In this lively, smart, sometimes contrarian work of social history, New York Times writer Yellin explores the manifold roles of women in WWII: nurses, musicians, athletes, pilots, homemakers, factory workers, political activists, even prostitutes. In doing so, she turns up intriguing observations about a society turned on its head by the all-encompassing conflict. When war came, she writes of one such transformation, “warnings to young women started coming with a fury . . . from parents, from the clergy, on the radio, in newspapers and magazines” urging them not to give in to the temptations of wartime romance—for why pin your happiness to a boy who might soon die?

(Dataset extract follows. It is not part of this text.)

DFT results

At the r²SCAN level, Ca2Zn (C2/m) shows an elastic constant (C44) of 12.9 GPa, an elastic constant (C55) of 12.7 GPa, an elastic constant (C66) of 19.1 GPa, an elastic constant (C15) of -0.3 GPa, an elastic constant (C25) of 1.6 GPa and an elastic constant (C35) of 5.9 GPa. At the r²SCAN level, Ba5LiNb4O15 (R-3m) shows an elastic constant (C11) of 244 GPa, an elastic constant (C12) of 80.0 GPa, an elastic constant (C13) of 74.6 GPa, an elastic constant (C33) of 240 GPa, an elastic constant (C44) of 58.0 GPa and an elastic constant (C14) of 10.8 GPa. According to r²SCAN, BaLa2NbN4 (Cmcm) has an elastic constant (C11) of 176 GPa, an elastic constant (C12) of 62.2 GPa, an elastic constant (C13) of 72.3 GPa, an elastic constant (C22) of 162 GPa, an elastic constant (C23) of 72.4 GPa and an elastic constant (C33) of 182 GPa. At the r²SCAN level, Hf2Ni3P3 (Pnma) shows an elastic constant (C44) of 96.2 GPa, an elastic constant (C55) of 87.2 GPa and an elastic constant (C66) of 131 GPa. At the r2SCAN+rVV10 level, C14H18Br2N2Pd (P-1) shows an elastic constant (C45) of -1.4 GPa, an elastic constant (C46) of 0.1 GPa and an elastic constant (C56) of -0.3 GPa. At the r2SCAN+rVV10 level, S5SeTa2W (Cm) shows an elastic constant (C11) of 217 GPa, an elastic constant (C12) of 61.2 GPa, an elastic constant (C13) of 8.2 GPa, an elastic constant (C22) of 218 GPa, an elastic constant (C23) of 7.8 GPa and an elastic constant (C33) of 49.9 GPa. At the r2SCAN+rVV10 level, Al2Si2O5(OH)4 (Cc) shows an elastic constant (C46) of 1.3 GPa. According to r²SCAN, KScP2O7 (P21/c) has an elastic constant (C11) of 59.9 GPa, an elastic constant (C12) of 22.8 GPa, an elastic constant (C13) of 20.6 GPa, an elastic constant (C22) of 104 GPa, an elastic constant (C23) of 21.4 GPa and an elastic constant (C33) of 124 GPa. At the r²SCAN level, Ba3O9Sn2Ti (P-3m1) shows an elastic constant (C11) of 310 GPa, an elastic constant (C12) of 95.9 GPa, an elastic constant (C13) of 91.0 GPa, an elastic constant (C33) of 315 GPa, an elastic constant (C44) of 103 GPa and an elastic constant (C14) of 6.5 GPa. At the r²SCAN level, AuCaGe2Pd (I-4m2) shows an elastic constant (C11) of 141 GPa, an elastic constant (C12) of 46.1 GPa, an elastic constant (C13) of 77.6 GPa, an elastic constant (C33) of 146 GPa, an elastic constant (C44) of 29.5 GPa and an elastic constant (C66) of 12.7 GPa. At the r²SCAN level, Mn4NbRh (F-43m) shows an elastic constant (C11) of 208 GPa, an elastic constant (C12) of 43.9 GPa and an elastic constant (C44) of 84.2 GPa. At the r²SCAN level, Ba6Mg7 (R-3m) shows an elastic constant (C11) of 27.1 GPa, an elastic constant (C12) of 11.2 GPa, an elastic constant (C13) of 9.4 GPa, an elastic constant (C33) of 33.0 GPa, an elastic constant (C44) of 7.6 GPa and an elastic constant (C14) of -0.3 GPa.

The young women didn’t listen, and “despite the naysaying, 1.8 million couples married in 1942, a huge increase from the year before.” When the men did go off to war, the women remade the home front, enduring plenty of psychic shocks along the way (such as having to go back to living with their parents in order to economize). They faced great opposition, and their contributions were not always fairly rewarded: though the Army and Navy offered equal pay in plants they controlled, most civilian contractors paid women less than men (“by 1944,” Yellin writes, “the average weekly wage for female factory workers was $31 . . . while it was $55 a week for men”). Many jobs were not open to women at all, especially those close to combat zones; only about half of Army nurses went overseas, whereas fewer than one in ten Navy nurses did so until late in the war. In a superb moment among many high points, Yellin relates the strange and sad tale of “Tokyo Rose.” In another, she traces the invention of “Betty Crocker.” In still another, she revisits the moment when the single vote against declaration of war on Japan was cast in Congress: “As a woman,” said Rep. Jeanette Rankin, “I can’t go to war and I refuse to send anyone else.”
A superb contribution to the literature of WWII.